Ruth Awad, Set to Music a Wildfire. A poetry collection that is very directly about her experiences as a daughter of a Lebanese immigrant and her father’s experiences in Lebanon. Interesting but not particularly subtle; I’m not sure it’s fair to demand subtlety on these topics.

M.H. Ayinde, A Song of Legends Lost. A thumping big fantasy. Did I read this because one of the characters is eating plantains very early on and I love plantains? Well. That wasn’t the only reason. But the things it said about the worldbuilding drew me in and kept me going for many hundred pages.

Shane Bobrycki, The Crowd in the Early Middle Ages. Bobrycki noticed a gaping hole between the Roman Empire and the Renaissance when it came to the influence of large group behavior in Europe, and this book is him examining what we know about that, what crowds there actually were, what impact they had on the life of their cultures and why. He manages to remember that Europe does not just mean Italy at first and later France and England, which is always nice.

Eliane Boey, Club Contango. I really like Boey’s prose, and this started out well for me, but as the narrative bore inexorably down on the plot twist and I could no longer pretend it would not be that particular plot twist–which I had foreseen at the very beginning and really hoped it would not be–I grew more and more frustrated. Here’s hoping her next thing doesn’t lean on a twist of that particular sort.

Sarah E. Bond, Strike: Labor, Unions, and Resistance in the Roman Empire. Bond is clear and explicit about where she’s drawing parallels between modern unions and ancient groups that have similar traits, and she’s willing to make her arguments about them specific rather than handwavey. A corrective for too much of the assumption that the people of the past were not like us, and an angle on the ancient world more interesting to me than most.

Michael Brown, The Wars of Scotland, 1214-1371. Definitely what it says on the tin, from the top-down perspective rather than anything about what these wars were like for the rank and file. Did you know the Scots were not a restful people in this era? welp.

Steph Cherrywell, The Ink Witch. I loved this so much. It’s MG fantasy that’s actually funny rather than adult-trying-too-hard, it’s got ink magic and a tarantula familiar and a lovely fierce trans heroine whose plot is not about being trans, it’s about magic quests and family politics and mermaids and yeti and running a little motel. It’s so great, I’m so happy about this book.

P.F. Chisholm, A Taste of Witchcraft. At this point in this series (this is book 10, don’t start here), we are no longer talking about an historical murder mystery series but more generally an historical adventure series. This one goes very, very vividly into the tortures accused witches suffered, so if you’re not feeling up for that, maybe not this one. It also features quite a bit of my favorite characters in the series, though.

Sunyi Dean, The Girl With a Thousand Faces. Discussed elsewhere.

Nicola Griffith, She Is Here. A short collection of essays, poems, and short stories. Most of the essays were familiar to me from previous sources, but they go well here thematically. I love Griffith’s novels, but her shorter work does not feel as strong or essential to me. For me this is a nice-to-have, not a must-have.

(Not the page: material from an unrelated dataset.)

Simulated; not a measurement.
{"formula": "BaO2", "space_group": "P2_1/c", "property": "dielectric response", "method": {"name": "r²SCAN perturbation theory, at 0 K", "program": "dft", "known_error": "In our tests against measurements, in r²SCAN, electronic permittivities of main-group and closed-shell compounds were typically 4% too high (65 crystals), and static ones under 20 were 4% off (85, mostly measured at room temperature)."}, "notes": ["The indices and the reflectance, at normal incidence, hold well below the gap and above the vibrations, and the polarisability is by Clausius and Mossotti's relation. A single permittivity is a mean over directions, and the single index and the reflectance follow from the mean electronic permittivity. The principal indices are listed lowest first, and the birefringence is their spread.", "Tensors have x along a and y in the plane of a and b, and a Born tensor is that of the atom at its site's listed position, with a row for each direction of the field. An element's sites are numbered in the structure's order.", "The listed frequencies are harmonic, at Γ and transverse, with each degenerate set given once. Stability away from Γ wasn't calculated.", "The remaining notes are on the crystal's structure and ground state.", "A real form can lie above another if it is made at high pressure or temperature. DFT can also misrank two forms, as r²SCAN puts rutile above anatase, and hcp Co above bcc.", "The gap in r²SCAN is typically 20 to 30% too narrow, by our tests."], "structure": {"cell": {"a": 7.856, "b": 7.667, "c": 8.133, "beta": 120.23}, "sites": [["Ba", "4e", 0.0042, 0.1425, 0.1869], ["Ba", "4e", 0.4595, 0.5062, 0.2303], ["O", "4e", 0.2255, 0.692, 0.6939], ["O", "4e", 0.2379, 0.2086, 0.0363], ["O", "4e", 0.2779, 0.1114, 0.9017], ["O", "4e", 0.2784, 0.611, 0.8789]], "relaxed_in": "r²SCAN", "starting_structure": "a calculated one from the Materials Project"}, "values": {"static_permittivity": 11.5, "electronic_permittivity": 3.37, "ionic_permittivity": 8.08, "refractive_index": 1.84, "principal_refractive_indices": [1.792, 1.812, 1.905], "birefringence": 0.113, "reflectance_below_the_gap": 0.087, "electronic_polarisability_Å3_per_formula_unit": 5.58, "static_permittivity_tensor": [[11.3, 0, 0.2], [0, 12.2, 0], [0.2, 0, 10.9]], "electronic_permittivity_tensor": [[3.35, 0, -0.14], [0, 3.21, 0], [-0.14, 0, 3.56]], "born_charges_e": [{"site": "Ba1", "mean": 2.69, "tensor": [[2.8, -0.16, 0.16], [-0.28, 2.57, 0.45], [0.17, 0.23, 2.7]]}, {"site": "Ba2", "mean": 2.79, "tensor": [[2.81, -0.09, -0.06], [0, 2.6, 0.09], [-0.06, 0.17, 2.96]]}, {"site": "O1", "mean": -1.35, "tensor": [[-1.47, 0.14, 0.03], [0.11, -1.31, 0.05], [0.03, -0.07, -1.28]]}, {"site": "O2", "mean": -1.34, "tensor": [[-1.27, 0.01, -0.07], [0.09, -1.29, 0.11], [-0.11, 0.19, -1.47]]}, {"site": "O3", "mean": -1.39, "tensor": [[-1.44, 0.03, -0.01], [0.07, -1.3, 0.15], [-0.01, 0.12, -1.44]]}, {"site": "O4", "mean": -1.39, "tensor": [[-1.42, 0.15, -0.04], [0.16, -1.28, -0.03], [-0.04, -0.05, -1.47]]}], "infrared_active_frequencies_cm-1": [54, 71, 82, 90, 102, 111, 111, 113, 126, 152, 155, 172, 187, 193, 193, 200, 201, 217, 223, 226, 237, 241, 263, 275, 275, 289, 297, 309, 317, 873, 878, 882, 886], "permittivity_that_each_adds": [0.04, 0.02, 0.0, 0.02, 0.04, 0.49, 0.06, 0.22, 0.0, 1.87, 0.31, 0.42, 0.1, 0.87, 0.5, 0.0, 1.68, 0.88, 0.21, 0.01, 0.09, 0.07, 0.02, 0.01, 0.0, 0.02, 0.06, 0.03, 0.02, 0.0, 0.0, 0.0, 0.0], "other_optical_frequencies_cm-1": [45, 51, 62, 69, 87, 92, 97, 102, 106, 117, 127, 140, 140, 148, 176, 185, 190, 192, 206, 207, 220, 225, 226, 232, 235, 262, 270, 276, 294, 297, 332, 343, 875, 881, 884, 889], "highest_polar_longitudinal_frequency_cm-1": 886}, "measured": ["Measured on BaO2 (I4/mmm): highest zone-centre phonon 843 cm⁻¹ (powder, Raman).", "Measured on BaO2 (I4/mmm): refractive index 1.775 (at 589 nm, middle principal value).", "Measured on BaO2 (C11, I4/mmm): static permittivity 10.7 (at 2 MHz).", "Measured on BaO2 (I4/mmm): static permittivity 10.7 (298 K, at 2 MHz)."], "ground_state": {"method": "r²SCAN", "program": "dft", "energy_above_hull_meV_per_atom": 73, "magnetic_order": "none"}, "notes_on_the_results": {"notes": ["Of the 8.08 that the ions add to the mean permittivity, 1.87 comes from the vibration at 152 cm⁻¹ (kinetic energy 82% O and 18% Ba), 1.68 from that at 201 cm⁻¹ (82% O and 18% Ba) and 0.88 from that at 217 cm⁻¹ (90% O). The lowest vibration that adds 0.1 or more is at 111 cm⁻¹ (88% O and 12% Ba), and adds 0.49. The polar vibrations' mean frequency, weighted by what each adds and taken over inverse squares, is 168 cm⁻¹. That leaves out those under 102 cm⁻¹, which together add only 0.08.", "The lowest optical vibration's kinetic energy is 55% O and 45% Ba, and the highest one's 100% O.", "The structure's symmetry forbids piezoelectricity.", "The remaining notes are on the crystal's structure and ground state.", "The crystal lies 73 meV per atom above another structure of this formula, a measured one (COD 9013413) in space group I4/mmm."]}, "run_times": {"this_property": ["r²SCAN DFPT Γ-point phonons, permittivity and Born charges with their ground state (24 atoms, 3×3×3 k-mesh, further k-points of its own for the field's response): 48 s on 16 vCPUs (Intel Xeon)."]}}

Bassem Khandaqji, A Mask the Color of the Sky. A novel about a young Palestinian man who has aspirations in both archaeology and fiction–who is writing a novel about Mary Magdalen, or trying to–who looks at the wider world and wants a wider life. And then he finds an ID that will allow him, with his particular appearance, to readily pass as a Jewish Israeli, and he does that for a while, and it’s the sort of book where the complications are primarily internal, emotional, mental, about his place in the world and his identity, rather than thriller novel shooty-shoot complications. It’s short and fairly straightforward.

Margrit Pernau, Emotions and Temporalities. Kindle. This is one of a series of short monographs that I downloaded a while ago, and it’s the first where I’ve really felt that the format limited content beyond what was useful. I wanted a lot more context on emotionality and assessments of past/present/future in the cultures Pernau was discussing; I felt like more and longer examples would have strongly benefitted her argument. Ah well, I’m told you can’t win them all.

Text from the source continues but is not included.